One other man was shot that day during the attempted assassination. James Brady, the White House press secretary, lay on the ground with a bullet hole in his head. A bullet had lodged in his brain. While Brady survived his injury (as did President Reagan and the other two men), he was left permanently handicapped.

The left saw a renewed opportunity to go after firearms. The assassination attempt became a rallying cry for anti-gun activists. If only people could not get guns, they argued, such violence would not occur. Anti-gun activists started laying the groundwork for major gun control legislation. Though nothing came immediately from this incident, the rationale had been established for a new gun control push.
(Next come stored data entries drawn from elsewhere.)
First-principles data

the reaction cyclo[C(CHCH2)CHCHCHCHCH]* + O* → cyclo[C(CHCH)CHCHCHCHCH]* + OH* on Ru(0001)
functional: harmonic transition-state theory on r²SCAN+rVV10//rev-vdW-DF2
remark: the same calculation in rev-vdW-DF2 missed its lab check on barriers
200 °C forward rate constant per site at unit coverages, log10(k/s⁻¹): -3.4
300 °C forward rate constant per site at unit coverages, log10(k/s⁻¹): -0.5
400 °C forward rate constant per site at unit coverages, log10(k/s⁻¹): 1.6
lg(k_rev/s⁻¹) at 300 °C, site-normalised, unit coverages: 3.8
Calculated properties

ordered Pb2Cu2Te0.5S0.5Se2 in #2 by DFT-PBEsol => cell volume per atom 22.6 Å³ per atom
ordered Zr2Te2.5S0.5 in #12 by PET-OMAD-S (machine-learned potential) => G_Hill 37.30 GPa, Hill Young's modulus EH 91.66 GPa, νH 0.229, polycrystalline longitudinal elastic wave velocity vl 3.955 km/s, aggregate shear-wave velocity VS 2.346 km/s, elastic-constant Debye temperature TD 263.3 K
TaMoSi2C4 in P3m1 by MACE-MPA-0 (machine-learned potential) => elastic tensor component C44 54.92 GPa, νH 0.319, polycrystalline longitudinal elastic wave velocity vl 6.320 km/s, aggregate shear-wave velocity VS 3.261 km/s, elastic-constant Debye temperature TD 474.1 K
TiNb2 in #63, biaxially strained by +2% in the (100) plane, cell otherwise fixed by SevenNet-l3i5 (machine-learned potential) => strain energy Es 12.78 meV per atom, ⟨σ∥⟩ (tension positive) 5.526 GPa
magnesium pyrophosphate in #14, lattice parameters set to Fe2P2O7 values by MS1 => hole effective mass (harmonic mean over directions) 3.243 m₀
WNi4Ag3 in #139 by PET-OMat-S (machine-learned potential) => bulk modulus 153 GPa
ZrB12 in Fm-3m, -1.2% biaxial strain in the (111) plane by DFT-HSE06 => cell volume per atom 7.5 Å³ per atom; vs lab value: unstrained ZrB12 (Fm-3m): volume 7.82 Å³/atom (293 K, diffraction)
Nb2MoS2Se4 in #156, uniaxial strain ε = +2.4% along [11-20] by PBEsol+DMFT => long-time d-shell moment in the paramagnet (maximum over sites) 0.263 μ_B, maximum equal-time d-shell moment 1.759 μ_B, effective mass enhancement 1.167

HSE06 gives Cu1 Ge4 Ho2 O12 (P-1, no. 2) (remark: 4f moments left out) a size of the largest magnetic moment inside any copper atomic sphere of 0.77 μ_B.

r2SCAN+rVV10 shifted to the HSE06 gap predicts that PbCd<sub>2</sub>Cl<sub>6</sub> (lead cadmium chloride) (P-31m, no. 162) has a direct optical absorption onset E<sub>onset</sub> at 1 μm⁻¹ of 4.55 eV, a theoretical excess of the optical onset over the energy gap of 0.06 eV, a direct optical absorption onset E<sub>onset</sub> at 10 μm⁻¹ of 4.79 eV, a linear absorption coefficient (direct transitions, 589 nm) of 0.00 per μm and a maximum theoretical PV efficiency for a 0.5-micrometer-thick absorber (direct absorption only) of 0.0 %.

HSE06 gives TlThF5 (P21/c) a theoretical smallest direct gap of 5.91 eV, a theoretical E<sub>gap</sub> with SO coupling of 5.61 eV and a theoretical E<sub>g</sub>^dir (with SOC) of 5.65 eV.

HSE06 gives AgTcO4Br (C2/m) a theoretical smallest direct gap of 1.57 eV and a theoretical E<sub>gap</sub> with SO coupling of 1.42 eV.

r2SCAN+rVV10 gives RbKAs (Pmma) a ΔH<sub>f</sub> of -0.5 eV per atom.

r2SCAN+rVV10 predicts that KPm2AgS4 (Cmcm) has a valence-band separation E<sub>v1</sub> − E<sub>v2</sub> of 0.09 eV.

r²SCAN gives AgMgCr<sub>2</sub>O<sub>8</sub> (silver magnesium chromium oxide) (C2/m, no. 12) a magnetization M of 0.0 μB per atom.

r²SCAN predicts that LaSc<sub>2</sub>Ag<sub>2</sub>In<sub>2</sub> intermetallic (R-3m, no. 166) has an atomic volume of 24 A^3/atom.

r²SCAN gives ordered SrMg<sub>0.5</sub>Zn<sub>1.5</sub>Ag<sub>2</sub> (P-4m2, no. 115) an interband imaginary permittivity ε″ at 0.5 eV of 89, an interband imaginary permittivity ε″ at 0.75 eV of 50, an interband imaginary permittivity ε″ at 1 eV of 40, an interband imaginary permittivity ε″ at 1.25 eV of 30, an interband imaginary permittivity ε″ at 1.5 eV of 16 and an interband imaginary permittivity ε″ at 2 eV of 8.3.

r²SCAN predicts that Pd<sub>6</sub>PtAu<sub>5</sub> intermetallic (Immm, no. 71) has a palladium 4d occupation number per atom of 9.4, an E<sub>F</sub>-referenced center of mass of the occupied Pd 4d partial DOS of -2.14 eV, a platinum 5d occupation number per atom of 9.0, an E<sub>F</sub>-referenced center of mass of the occupied Pt 5d partial DOS of -2.56 eV, a gold 5d occupation number per atom of 9.7 and an E<sub>F</sub>-referenced center of mass of the occupied Au 5d partial DOS of -3.98 eV.

r²SCAN predicts that SrAgIn<sub>4</sub> intermetallic (Cmcm, no. 63) has an average QTAIM atomic volume of Sr of 20.5 Å3, an average QTAIM atomic volume of Ag of 23.4 Å3 and an average QTAIM atomic volume of In of 27.9 Å3.

r²SCAN gives Sr7Cu44As23 (Fm-3m) a ΔH<sub>f</sub> of -0.3 eV per atom.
| Crystal | Symmetry | Theory | Result |
|---|---|---|---|
| LiInSiO4 olivine | - | HSE06 | theoretical smallest direct gap 5.10 eV |
| triclinic ordered Sb2Se2.25S0.75 | P-1 | HSE06+D3 | theoretical smallest direct gap 1.49 eV; theoretical E_gap with SO coupling 1.34 eV; ρ 5.89 g/cm³; formation energy ΔE_cp relative to the most competing phases 4 meV/atom |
Calculated properties

| Formula | Space group | System | Method | Result |
|---|---|---|---|---|
| Bi4As2S3 | P-3m1 | - | r²SCAN+D3(BJ) | E_f -0.25 eV/atom |
| As4S3Te3 | - | sheet | LDA | computed band-gap energy 0.86 eV |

Simulation summary

Task: estimate the r2SCAN+D3(BJ) result for 3R-moly disulfide (space group No. 160) (+3% strain along [11-20], no Poisson relaxation).
Answer: elastic strain energy 10.50 meV per atom and σ (uniaxial, tension positive) 6.329 GPa

Task: estimate the PBEsol result for Ga2InP3 (space group No. 119) (biaxial ε∥ = -1.5%, (001) plane).
Answer: cell volume per atom 21.4 Å³/atom

Task: estimate the r2SCAN+rVV10 result for GeSb2Te4 (space group R3m).
Answer: minimum optical phonon frequency ω_min at the Γ point (imaginary modes negative) 35.36 cm-1

Q: What does PBEsol give for GaAlN2 (space group P4/nmm) (+3% shear strain between [110] and [001]) (remark: without LO-TO splitting)?
A: The highest phonon wavenumber at q = 0 (without LO–TO splitting) is 714 cm-1.

Q: What does GLLB-SC give for AlAs (aluminium arsenide) ([001], [110] shear strain component = +3.6%)?
A: The computed energy band gap is 2.25 eV.
When unstrained AlAs (F-43m) is measured, the band gap is 2.17 eV (indirect, approximate).

Task: estimate the HISS result for BiBr6KNa2 (space group No. 146) (biaxial ε∥ = +1.6%, (0001) plane).
Answer: computed minimum direct energy gap 4.870 eV, elastic strain energy 1.278 meV per atom and direction-averaged in-plane stress σip (positive for tension) 0.371 GPa

Task: estimate the r2SCAN result for AlCuLa (space group No. 129).
Answer: electrical resistivity at 300 K 48.0 μΩ·cm

Task: estimate the r2SCAN-L result for HfZrS2Te2 (space group P-3m1) (+1.5% biaxial strain in the (0001) plane).
Answer: average DOS within approximately ±0.2 eV of the Fermi level 0.300 states/eV per atom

Formula & Space group & Case & Method & Remark & Result \\
\hline
Ba7Cr(BO3)6 & P-1 & - & r2SCAN+U & - & average self-force constant of Ba 105 N/m; average self-force constant of Cr 378 N/m; average self-force constant of B 580 N/m; average self-force constant of O 279 N/m \\
C$_{2}$N$_{2}$O$_{2}$Sr & R3c & - & r2SCAN & - & optical permittivity ε$_{opt}$ 3.01; lattice contribution to the static dielectric constant 5.87; refractive index n 1.73; optical birefringence 0.297; sub-bandgap reflectance 0.072; electronic polarisability 8.21 Å³ per formula unit \\
Pr2Ni2Sn & Immm & - & r2SCAN & - & electron-phonon coupling parameter λ$_{ep}$ 0.48; share of the total EPC constant due to the three lowest-frequency phonon branches 46 %; critical temperature for superconductivity with the 4f electrons treated as nonmagnetic 0.53 K; anisotropic superconducting T$_{c}$ neglecting 4f magnetic moments 0.69 K; McMillan superconducting critical temperature in the absence of 4f moments 0.62 K; superconducting transition temperature from the Allen–Dynes equation without 4f moments 0.63 K \\
AuMnO$_{3}$ & P2$_{1}$/m & 600 K & r2SCAN+U & - & frequency at 50% cumulative lattice thermal conductivity for 100 nm grains 83 1/cm; frequency at 90% cumulative lattice thermal conductivity for 100 nm grains 283 1/cm \\
TlC6OF5 & P-1 & holes & HSE06 + SOC & The holes are so heavy that they may hop rather than move in bands, which the calculation assumes & 600 K Seebeck coefficient when doped to 1e+18 carriers per cubic centimeter 727 uV/K; 600 K Seebeck coefficient when doped to 1e+19 carriers per cubic centimeter 529 uV/K; 600 K Seebeck coefficient when doped to 1e+20 carriers per cubic centimeter 331 uV/K; 600 K Seebeck coefficient when doped to 1e+21 carriers per cubic centimeter 134 uV/K \\
CCoTb & P4$_{2}$/mmc & - & r2SCAN & - & E$_{f}$ -0.38 eV per atom \\
SmBi2O4I & P4/mmm & - & r2SCAN & - & dimensionless Fröhlich coupling strength for electrons 1.26; polaron binding energy for electrons 51 meV; polaron mass for electrons 0.30 m_0; average LO phonon energy 41 meV \\
Ga$_{2}$MnSTe$_{3}$ & P1 & 300 K & r2SCAN+rVV10 & - & lattice thermal conductivity (κ$_{l}$) along [100] 4.6 W/m·K; κ$_{L}$,b 4.5 W/m·K; κ$_{lat}$ (c axis) 5.7 W/m·K \\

DFT results

Task: estimate the PBEsol+DMFT result for rhombohedral Sr$_2$PtNiO$_6$ (R$\bar{3}$, no. 148).
Answer: largest screened d-shell local moment in the paramagnetic phase 0.255 μ_B and maximum short-time (τ = 0) d-shell moment 1.284 μ_B

Task: estimate the PBEsol+DMFT result for monoclinic Ni$_2$CuAuSe$_8$ (C2/m, no. 12).
Answer: largest screened d-shell local moment in the paramagnetic phase 0.151 μ_B, maximum short-time (τ = 0) d-shell moment 1.094 μ_B and mass enhancement factor 1.164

formula  symmetry  case  theory  result  lab value
Cd5Se4Te  I-4  (100) facet, slab thickness = 4.9 Å  HSE03  calculated band gap 2.08 eV  CdSe0.8Te0.2 (alloy, P63mc): band gap = 1.56 eV (film, optical absorption)
Ru4CuAl5  P4/m  (110) facet, slab thickness = 9.3 Å  HSE06 hybrid DFT  work function 4.38 eV  -
AuSn5P4  I4/mmm  (001) surface, 13.8 Å film  PET-OMat-S (machine-learned potential)  surface energy 0.23 J/m²  -
La2CuSn6  Amm2  (010) surface, 8.9 Å film  GGA-PBEsol  surface energy 0.86 J/m²  -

Computed values

Sr2NI(0001) on top of LaNbO4(22-1) was studied in r²SCAN+rVV10 with HSE06 band edges, where its valence offset (film less substrate) equals 1.24 eV and its conduction offset (film less substrate) equals -1.22 eV.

| Compound | Symmetry | Case | Functional | Remark | Result |
|---|---|---|---|---|---|
| ZrSe2/Mo0.25W0.75Te2 bilayer | - | - | HSE06 with r²SCAN's spin-orbit shift | unreliable, as it has next to no gap | computed band gap E_g of the bottom layer 1.22 eV; computed band gap E_g of the top layer 1.08 eV |
| CaO(100) (Fm-3m)/Bi2SiO5(100) (Cmc21) heterointerface | - | - | r²SCAN+rVV10 with HSE06 band edges | - | E_v(film) - E_v(substrate) 0.173 eV; E_c(film) - E_c(substrate) 1.75 eV |
| ErReB4 | Pbam | partner: Cu(001), face: (0 0 1) | r²SCAN+rVV10 | - | r2SCAN+rVV10 work of adhesion W_ad with Cu(001) 4.09 J/m² |
| Ir3Au on amorphous SiO2 | - | - | r²SCAN with HSE06 band edges | a learned potential made the glass; doubtful | barrier height Φ_Bp 4.38 eV |
| Pnma NaMgF3(010) on Pbcn BiVO4(010) | - | - | r²SCAN+rVV10 with HSE06 band edges | - | E_v(film) - E_v(substrate) -2.02 eV; E_c(film) - E_c(substrate) 4.03 eV |
| Y5Si3(0001) (P63/mcm) grown on InSe(0001) (P63/mmc) | - | - | r²SCAN+rVV10 | - | smallest cross-interface atomic separation 2.81 Å; interface dipole Δ -2.90 eV |
| NaF(100) (Fm-3m)/RbLuSe2(10-14) (R-3m) heterointerface | - | - | r²SCAN+rVV10 with HSE06 band edges | - | E_v(film) - E_v(substrate) -5.09 eV; E_c(film) - E_c(substrate) 1.09 eV |
| Li2O(111) (Fm-3m) grown on ScAl3N4(010) (Cm) [wurtzite (11-20)] | - | - | r²SCAN+rVV10 | - | interface separation energy 1.26 J/m²; smallest cross-interface atomic separation 1.80 Å; interface dipole Δ -1.61 eV |
| P4/mmm MnIr(112) on R-3c LaAlO3(11-20) | - | - | r²SCAN+rVV10 with HSE06 band edges | this method failed a lab check: a barrier's change between two metals on one substrate | barrier height Φ_Bn 2.07 eV; barrier height Φ_Bp 3.17 eV |
| YHf7TaAl3 | P4mm | - | r2SCAN | - | atomic volume 20.5 Å³ per atom |
| PtSeS on WSSe | - | - | r²SCAN+rVV10 | - | E_b 16.4 meV/Å²; separation between the two sheets 3.43 Å; interface dipole Δ 0.161 eV |
| LiCl(100) (Fm-3m)/GeAsSe(001) (Pnna) heterointerface | - | - | r²SCAN+rVV10 with HSE06 band edges | - | E_v(film) - E_v(substrate) -1.73 eV; E_c(film) - E_c(substrate) 3.89 eV |
| InGaN (In fraction 0.125)/InGaN (In fraction 0.375) heterojunction grown on In0.25Ga0.75N(0001) | - | - | HSE06+SOC | - | E_c(second layer) - E_c(first layer) -0.505 eV; computed band gap E_g of the first layer 2.59 eV; computed band gap E_g of the second layer 1.89 eV |
| Fm-3m NaCl(110) on P-4m2 Si3Ge(112) [diamond structure (110)], fit 2 | - | - | r²SCAN+rVV10 with HSE06 band edges | - | E_v(film) - E_v(substrate) -4.43 eV; E_c(film) - E_c(substrate) 1.43 eV |
| SrF2(111) (Fm-3m) grown on RbYS2(0001) (R-3m) | - | - | r²SCAN+rVV10 | - | interface separation energy 0.203 J/m²; smallest cross-interface atomic separation 3.02 Å; interface dipole Δ 0.532 eV |
| Li2ZrF6(10-10) (P-31m) grown on P2O5(100) (Pnma) | - | - | r²SCAN+rVV10 | - | interface separation energy 0.222 J/m²; smallest cross-interface atomic separation 2.00 Å; interface dipole Δ 0.256 eV |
Simulation summary

Measurements on Ba2YNbO6 (Fm-3m) find a band gap of 3.8 eV (powder, diffuse reflectance). When cubic double perovskite Ba$_2$YNbO$_6$ is calculated with HSE06@PBE, the calculated energy gap is 4.88 eV.
We ran N12-SX on a (100) slab of ordered Mg$_{0.2}$Cd$_{0.8}$S (I-4m2, No. 119) (6.2 Å thin film) and found that its calculated energy gap is 2.92 eV.
We ran HSE06 on a (11-20) slab of Ba$_2$PtCuZn$_6$ (R-3m, No. 166) (9.9 Å thin film) and found that its calculated energy gap is 0.00 eV.
When a (010) slab of MgY$_3$Pd$_2$CuAl$_2$ (Amm2, No. 38) (18.5 Å thin film) is calculated with vdW-DF-C09, the calculated energy gap is 0.00 eV.
We ran HSE06 on the (110) surface of NbRu5Al4 (P4/mmm) (8.6 Å film) and found that its calculated energy gap is 0.00 eV.
When bulk Au2Al (phase not stated) is measured, the band gap is 0 eV (metallic, no gap). When the (110) surface of Au2Al (Fm-3m) (8.5 Å film) is calculated with HSE06, the calculated energy gap is 0.00 eV.
We ran HSE06 on a sheet of WMo2O8 (P-3m1) (1 layer) and found that its calculated energy gap is 0.00 eV.
When a (11-20) slab of InAl$_3$As$_3$Sb (P3m1, No. 156) (8.3 Å thin film) is calculated with GAM, the calculated energy gap is 1.48 eV.
We ran GAM on KOsOCl$_4$ (P-1, No. 2) and found that its calculated energy gap is 0.00 eV.
When Na$_3$LaAs$_2$ (C2/m, No. 12) is calculated with M06-SX, the calculated energy gap is 1.64 eV.
When a (110) slab of Sr$_3$MgIn$_2$ (P4/mmm, No. 123) (5.7 Å thin film) is calculated with vdW-DF-cx, the calculated energy gap is 0.00 eV.
We ran MS-PBEl on K2MnReF12 (R-3m) and found that its calculated energy gap is 0.36 eV.
When CdZnSi$_2$As$_4$ (I-4, No. 82) is calculated with vdW-DF3-opt2, the calculated energy gap is 0.59 eV.
When Zn$_4$SiGeO$_8$ (I-4, No. 82) is calculated with PBEsol, the calculated energy gap is 2.29 eV.
When GaAl$_3$N$_2$P$_2$ (Cm, No. 8) is calculated with PBEsol, the calculated energy gap is 0.00 eV.
We ran HSE06 on the (100) surface of CaFeIrP2 (I-4m2) (5.8 Å film) and found that its calculated energy gap is 0.00 eV.
When a film, in (100) orientation, of LaIr$_2$Al$_2$ (ca. 8 Å thick, in the ordered crystal's own setting, outermost Al sites occupied by In) is calculated with PBEsol, the calculated energy gap is 0.00 eV.
When Si8GeCSn6 (Cm) is calculated with r2SCAN, the calculated energy gap is 0.00 eV.
We ran LDA on Ge$_9$C (R3m, No. 160) and found that its calculated energy gap is 0.00 eV.
When a (101) slab of TaV$_4$Mo$_5$ (P4/mmm, No. 123) (9.0 Å thin film) is calculated with HSE06, the calculated energy gap is 0.00 eV.
When a (110) film of Au3Sn2Sb (about 13 Å thick (on the ordered crystal's own axes)) is calculated with HISS, the calculated energy gap is 0.00 eV.
We ran HSE06 on HfZrNb$_2$Se$_6$Te$_2$ (Pm, No. 6) and found that its calculated energy gap is 0.00 eV.
We ran HISS on CrSCl (P3m1, No. 156) and found that its calculated energy gap is 3.10 eV.
When the (11-20) surface of BaIrPdO6 (P312) (7.8 Å film) is calculated with HSE06 (remark: doubtful: the run may have ended in a false, metastable or unconverged electronic or spin state), the calculated energy gap is 0.81 eV.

Meanwhile, the NRA had been working since the late '70s to pass what became the McClure-Volkmer Firearms Owners Protection Act. Designed to eliminate the most onerous provisions of the 1968 Gun Control Act, McClure-Volkmer was eventually signed into law in 1986, a tremendous victory for pro-Second Amendment forces (and the subject of a future column of its own.)

But Sarah Brady and her cohorts were hard at work. And in 1987 the Brady Handgun Violence Prevention Act was introduced in Congress. Ignoring the fact that a lone crazed individual trying to assassinate a head of state is not something a gun law is likely to stop, opponents of the Second Amendment made the incident look like a tragedy that could befall any person walking the streets of America, and offered gun control as the solution.

Ronald Reagan, however, was an NRA Life Member who respected the Second Amendment. As long as Reagan was president, no gun control law would be passed. Facing a sure presidential veto, the bill never reached the White House during the Reagan years, or even during President Bush Sr.'s term.

Meanwhile, Jim Brady and his wife, Sarah, became active in anti-gun circles. Sarah Brady became chairperson of Handgun Control Inc., and the Brady Campaign to Prevent Gun Violence was created as a permanent source of anti-gun material.

Legislation like the Brady Bill ignores the fact that violence unfortunately has been a fact of life long before firearms were invented. Outlawing guns does not prevent violence, but it does prevent smaller, older, disabled or less powerful persons from effectively defending themselves against larger and stronger attackers.

And although groups like the Brady Campaign say they just want "reasonable" restrictions on gun ownership, by their own logic they cannot completely stop "gun violence" without outlawing all private gun ownership, no exceptions.

Once the anti-gun left has a cause or celebrity to rally around, rational thought goes out the window as they push their proposed legislation.

The Brady Bill, which became H.R.1025, was signed into law by President Bill Clinton Nov. 30, 1993. Though it has not been shown to have had any impact on preventing the criminal misuse of guns (and parts of it were struck down by the U.S. Supreme Court in the 1997 case of Printz v. United States), it is still touted by anti-gun activists as a first step to ending what they see as the scourge of private gun ownership in America.

Sarah Brady is still a leading figure in the anti-gun movement. Jim Brady is still an advertisement for gun control.

And the Clintons still oppose your constitutional right to keep and bear arms. Hillary Clinton has praised her husband for enacting this unconstitutional measure, and continues to support it today. We need to remind ourselves of these things, and of the left's tactic of capitalizing on tragedy, as the Clintons seek to retake the White House in 2008.